Grogan continued to struggle in New York’s old Shea Stadium against the Jets, throwing for just 99 yards. But the running game got its mojo back, with a 225-69 edge, enough to help New England win 19-17 on a late field goal.
A road trip to Baltimore started well, with Haynes’ 36-yard interception return starting the scoring. But Grogan gave it back with a Pick-6 of his own. Fortunately, the quarterback turned it around. Though he was only 9-for-20, he made the completions count. They went for 247 yards, with Morgan being the prime target. New England pulled away and won 35-14.
The Patriots were 10-3, with a two-game lead on the Dolphins. The schedule didn’t work in New England’s favor though–they had to go to Dallas, where the Cowboys were the defending Super Bowl champ and would make it back this season. And the season finale was on Monday Night in Miami.
New England dropped a tough 17-10 decision in Dallas. The Pats led 10-3 at the half and Cunningham and Johnson ran well. But Grogan was no match for Cowboy counterpart Roger Staubach who threw a pair of second-half touchdowns.
Miami closed to within one game, but the Patriots’ hole card was that they still held the tiebreaker if they simply beat Buffalo at home. The Bills, on their way to a 5-11 season, made it interesting, taking a 17-7 lead in the third quarter. The Patriots rallied, getting a safety along the way and closing to 24-23. They won it with a late field goal.
For the first time in franchise history, the New England Patriots were the AFC East champs. They also secured the #2 seed in the AFC and a home playoff game (in this timeframe there were three divisions per conference and two wild-cards, so the #3 division winner—in this case Denver—usually didn’t get a home game, though they were seeded straight into the divisional playoffs).
Amidst the celebration though, hell was breaking loose.
Chuck Fairbanks was the head coach and made his mark in college at Oklahoma. With a lucrative offer to return to the Big Eight (dominated then by OU and Nebraska) and rebuild the moribund University of Colorado program.

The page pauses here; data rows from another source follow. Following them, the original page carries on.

b =   2.8128 -12.9159   0.0344  (Å; length 13.219)
c =  -3.1526   0.8097 -14.1695  (Å; length 14.539)
element  fractional position   moment (μB)
O        0.0295 0.4387 0.3578  +0.56
O        0.8738 0.7933 0.2443  +0.56
O        0.6476 0.5595 0.2404  -0.56
O        0.0172 0.3863 0.4156  +0.56
O        0.8956 0.7123 0.2797  +0.55
O        0.7502 0.5099 0.2558  -0.55
O        0.5295 0.4387 0.3578  -0.56
O        0.3738 0.7933 0.2443  -0.56
O        0.1476 0.5595 0.2404  +0.56
O        0.5172 0.3863 0.4156  -0.56
O        0.3956 0.7123 0.2797  -0.55
O        0.2502 0.5099 0.2558  +0.55

Starting structure, polymorph S147, as r²SCAN+rVV10 relaxed it
atoms  volume (Å³ an atom)
64     21.793

The state that goes on, after relaxation of the cell and atoms in r²SCAN+D4, polymorph S147
state    atoms  volume (Å³ an atom)  space group  E (eV)         gap (eV)  moments (μB)
start 1  64     21.904               P1           -109295.52471  2.811     O |m| 0.00 to 0.57

The primitive cell to which the supercells and wavevectors below refer, and its spins, polymorph S147
a =   5.6492   0.0080  -0.0040  (Å; length 5.649)
b =   2.7079  16.7438   0.2514  (Å; length 16.963)
c =   0.0029   8.6672  14.9548  (Å; length 17.285)
element  fractional position   moment (μB)
O        0.8477 0.2437 0.2142  +0.57
O        0.3874 0.2399 0.0244  +0.57
O        0.9074 0.2623 0.7122  +0.57
O        0.4028 0.2650 0.6446  +0.57

Collinear spin orders in r²SCAN, polymorph S147, with each oxygen molecule as one spin at its centre: the lowest 14 of 32, each against parallel spins in its own supercell (rows of the matrix on the primitive cell)
supercell    spins     above parallel (meV a primitive cell)  gap (eV)
100/010/001  udud      -9.261                                 2.99
100/010/002  udduduud  -9.260                                 2.99
100/010/001  uddu      -9.250                                 2.99
100/010/002  ududdudu  -9.249                                 2.99
100/010/002  uduuudud  -8.119                                 2.92
100/010/002  uduududu  -8.110                                 2.92
100/010/002  udduuddd  -8.110                                 2.92
100/010/001  uduu      -6.978                                 2.92
100/010/002  udddduuu  -6.977                                 2.92
100/010/001  uddd      -6.971                                 2.92
100/010/002  uduududd  -6.971                                 2.92
101/010/002  uuuddddu  -5.861                                 2.94
110/020/001  uududdud  -5.856                                 2.94
101/010/002  uududdud  -5.822                                 2.94

The order that is called the lowest from here on, polymorph S147
udud in 100/010/001


Our DFT code, HSE06, polymorph S147, the lowest order, run in supercell 100/010/001
Crystal: 64 atoms, lattice volume = 1401.836 Å³
Magnetization: 0.0000 μB (224.0000 up, 224.0000 down)
Absolute magnetization: 8.2712 μB (∫|ρ↑−ρ↓|, with the PAW one-centre terms)
E sigma→0 (E₀):  -109072.502925 eV

Our DFT code, HSE06, polymorph S147, a rival (uddu in 100/010/001), run in supercell 100/010/001
Crystal: 64 atoms, lattice volume = 1401.836 Å³
Magnetization: 0.0000 μB (224.0000 up, 224.0000 down)
Absolute magnetization: 8.2717 μB (∫|ρ↑−ρ↓|, with the PAW one-centre terms)
E sigma→0 (E₀):  -109072.502917 eV

That rival above the lowest order, polymorph S147. It is the closest among the orders that fit one supercell with the lowest, kept their moments before the hybrid and differ from it in the fitted pairs' alignments. The hybrid's difference is rounded to a hundredth of a meV
functional  meV a primitive cell
r²SCAN      0.011
HSE06       0.010
other orders that lie below that rival in r²SCAN and weren't run in HSE06: 1, the nearest within 0.001 meV of the lowest



The lowest order after its own relaxation in r²SCAN+D4, polymorph S147
state         atoms  volume (Å³ an atom)  space group  E (eV)         gap (eV)  moments (μB)
lowest order  64     21.87                P1           -109295.58713  3.104     O |m| 0.00 to 0.57



Our DFT code, the lowest of the runs with spin–orbit coupling, polymorph S147. Fully relativistic potentials give this energy a zero of its own
Magnetization: |M| = 0.0001 μB,  M = (-0.0000, -0.0001, -0.0000) μB
E sigma→0 (E₀):  -109273.000174 eV

Our DFT code, high-frequency dielectric tensor by linear response in HSE06, polymorph S147, and the hybrid's share of exact exchange
  2.152   -0.001    0.000
 -0.001    2.113    0.040
  0.000    0.040    2.122
3 / trace = 3 / 6.387 = 0.47
Our DFT code warned that the k-mesh looks too coarse for this response.

On the structure relaxed in r2SCAN+EpsX+D4, polymorph S147 (64 atoms, P1, 21.46 Å³ an atom). The gaps are between the points of a coarse k-mesh, and so are upper limits
method and order                E (eV)         gap (eV)  net moment (μB)  moments (μB)
r2SCAN+EpsX+D4, lowest order    -109260.75912  8.849     0.0              O |m| 0.00 to 0.57
r2SCAN+EpsX+D4, parallel spins  -109260.7073   8.343     8.0              O |m| 0.00 to 0.57
HSE06+D4, lowest order          -109080.73819  4.945     0.0              O |m| 0.00 to 0.54

The lowest order's own cell after that relaxation, and its moments over 0.3 μB, polymorph S147
a =   5.6215   0.0127  -0.0075  (Å; length 5.622)
b =   2.7090  16.4056   0.2294  (Å; length 16.629)
c =   0.0010   8.4723  15.0182  (Å; length 17.243)
element  fractional position   moment (μB)
O        0.8813 0.2445 0.2203  +0.57
O        0.4017 0.2428 0.0271  -0.57
O        0.4057 0.2806 0.0689  -0.57
O        0.9121 0.2735 0.1446  +0.57
O        0.9164 0.2339 0.7219  +0.56
O        0.3943 0.2763 0.6528  -0.56
O        0.3694 0.3278 0.6811  -0.57
O        0.8792 0.3082 0.7159  +0.57

Starting structure, polymorph S17, as r²SCAN+rVV10 relaxed it
atoms  volume (Å³ an atom)
64     20.800

The state that goes on, after relaxation of the cell and atoms in r²SCAN+D4, polymorph S17
state    atoms  volume (Å³ an atom)  space group  E (eV)         gap (eV)  moments (μB)
start 1  64     21.176               C2/m         -109296.31273  2.329     O |m| 0.00 to 0.57

The primitive cell to which the supercells and wavevectors below refer, and its spins, polymorph S17
a =   5.5365  -0.0000  -0.0025  (Å; length 5.537)
b =  -0.0000   9.5979   0.1363  (Å; length 9.599)
c =  -2.7585  -4.3714  25.4431  (Å; length 25.963)
element  fractional position   moment (μB)
O        0.7616 0.1129 0.0374  +0.57
O        0.9778 0.2964 0.4696  +0.57
O        0.4543 0.7767 0.4227  +0.57
O        0.2854 0.6328 0.0851  +0.57

Collinear spin orders in r²SCAN, polymorph S17, with each oxygen molecule as one spin at its centre: the lowest 14 of 18, each against parallel spins in its own supercell (rows of the matrix on the primitive cell)
supercell    spins     above parallel (meV a primitive cell)  gap (eV)
101/010/002  ududdudu  -0.440                                 2.35
101/011/002  ududdudu  -0.440                                 2.34
101/010/002  uuuddddu  -0.440                                 2.35
101/010/002  uduududd  -0.440                                 2.35
101/010/002  uuuudddd  -0.439                                 2.35
101/011/002  uuuudddd  -0.439                                 2.34
100/010/001  udud      -0.429                                 2.34
100/010/001  uudd      -0.428                                 2.34
100/011/002  udduduud  -0.216                                 2.34
100/011/002  uuuudddd  -0.215                                 2.34
100/011/002  uududdud  -0.215                                 2.34
100/011/002  uduududd  -0.215                                 2.34
100/011/002  ududdudu  -0.215                                 2.34
100/010/001  uuud      -0.215                                 2.33

The order that is called the lowest from here on, polymorph S17
udud in 100/010/001
It lies 0.011 meV a primitive cell above ududdudu in 101/010/002, and is taken because a near-tie goes to the earlier supercell in a fixed list, and to parallel spins.

Heisenberg fit, E = −Σ J s·s′ over pairs of unit spins within 13.61 Å, polymorph S17: 18 orders, rms energy 0.329 meV, rms miss of an order that is left out 0.004 meV
pair  distance (Å)  pairs a cell  J (meV)  error (meV)
O–O   5.54–5.54     12            -0.028   0.000
O–O   9.59–9.60     12            0.000    0.000
O–O   9.81–9.82     2             -0.000   0.000
O–O   11.07–11.08   12            -0.000   0.000
O–O   11.25–11.27   6             0.000    0.000
O–O   11.27–11.27   4             0.000    0.000
O–O   11.29–11.29   2             0.000    0.000

Our DFT code, HSE06, polymorph S17, the lowest order, run in supercell 100/010/001
Crystal: 64 atoms, lattice volume = 1355.239 Å³
Magnetization: 0.0000 μB (224.0000 up, 224.0000 down)
Absolute magnetization: 8.3098 μB (∫|ρ↑−ρ↓|, with the PAW one-centre terms)
E sigma→0 (E₀):  -109072.686287 eV

Our DFT code, HSE06, polymorph S17, a rival (uudd in 100/010/001), run in supercell 100/010/001
Crystal: 64 atoms, lattice volume = 1355.239 Å³
Magnetization: 0.0000 μB (224.0000 up, 224.0000 down)
Absolute magnetization: 8.3098 μB (∫|ρ↑−ρ↓|, with the PAW one-centre terms)
E sigma→0 (E₀):  -109072.686287 eV

That rival above the lowest order, polymorph S17. It is the closest among the orders that fit one supercell with the lowest, kept their moments before the hybrid and differ from it in the fitted pairs' alignments. The hybrid's difference is rounded to a hundredth of a meV
functional  meV a primitive cell
r²SCAN      0.001
HSE06       0.000
other orders that lie below that rival in r²SCAN and weren't run in HSE06: 6, the nearest within 0.010 meV of the lowest

Classical Monte Carlo on the fitted couplings, without anisotropy, polymorph S17. The order parameter m is the root of the spins' share in their strongest wavevector, and the other columns are the largest cell's. χ is from the net moment's mean square with nothing subtracted, so in a cell with a net moment it grows with the cell
T (K)   m, 480 spins  m, 896 spins  m, 3840 spins  C (k_B a spin)  χ (μB/T a spin)  net moment / saturation  wavevector
0.0215  0.760         0.730         0.616          0.90            0.263            0.002                    0.35 0 0.5
0.0285  0.707         0.738         0.537          1.20            0.294            0.003                    0.35 0 0.25
0.0379  0.761         0.689         0.597          1.00            0.283            0.003                    0.35 0 0
0.0502  0.693         0.721         0.491          1.06            0.296            0.003                    0.35 0 0
0.0667  0.667         0.682         0.479          0.89            0.287            0.004                    0.35 0 0.75
0.0885  0.621         0.579         0.443          1.50            0.291            0.004                    0.35 0 0.5
0.117   0.479         0.465         0.296          2.45            0.321            0.005                    0.35 0 0.25
0.156   0.313         0.249         0.136          0.98            0.3              0.006                    0.35 0 0.75
0.207   0.241         0.184         0.099          0.74            0.254            0.006                    0.35 0 0.5
0.275   0.207         0.160         0.084          0.44            0.253            0.007                    0.35 0 0

Peaks in that Monte Carlo, polymorph S17
spins  peak of m's variance (K)  maximum of smoothed C (K)  its height (k_B a spin)
480    0.01                      0.109                      1.94
896    0.03                      0.117                      1.89
3840   0.07                      0.117                      2.14
peak of m's variance for 8 sets of couplings drawn from the fit's errors, each cooled through half as many temperatures, 480 spins (K): 0.03, 0.07, 0.02, 0.04, 0.03, 0.02, 0.02, 0.02
their standard deviation (K): 0.02
m at the lowest temperature (0.0131 K), from the smallest cell to the largest: 0.815, 0.724, 0.682
the largest cell's strongest wavevector at the 24 temperatures below the peak: 0.35 0 0 at 7; 0.35 0 0.75 at 6; 0.35 0 0.5 at 6; 0.35 0 0.25 at 5
its highest m there: 0.682, too low to establish an order with one wavevector

The lowest order after its own relaxation in r²SCAN+D4, polymorph S17
state         atoms  volume (Å³ an atom)  space group  E (eV)         gap (eV)  moments (μB)
lowest order  64     21.176               C2/m         -109296.31316  2.355     O |m| 0.00 to 0.57


Our DFT code, the lowest of the runs with spin–orbit coupling, polymorph S17. Fully relativistic potentials give this energy a zero of its own
Magnetization: |M| = 0.0000 μB,  M = (+0.0000, +0.0000, -0.0000) μB
E sigma→0 (E₀):  -109273.616878 eV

Fairbanks took the offer for next season and the response of Patriot management was to suspend the head coach.
The problem the Pats had on principle was understandable, but also unrealistic. To create this kind of havoc with the team on the verge of the playoffs over anything less than a criminal matter should have been considered unthinkable.
The Patriots might have benefited if the Sullivan Family who owned the team acted like one of the Families of the New York Cosa Nostra—“it’s not personal, it’s only business”, to pull a line from the Godfather Trilogy. The Sullivans, in true Irish fashion, made it personal and it cost the team badly.
They looked listless in a loss to Miami and even though Fairbanks was reinstated for the postseason, a dark cloud was now over the organization.
Houston came in on New Year’s Eve afternoon for the divisional round and the result was a train wreck for New England. Grogan threw a pair of interceptions, went 3-for-12 and got yanked for backup Tom Owen. The Patriots fell behind 24-0, and though Owen helped close it to 24-14, the Oilers tacked on a clinching touchdown.
The 31-14 finish was a disheartening end to a once-promising season that ran the gamut from tragic to uplifting to simply aggravating.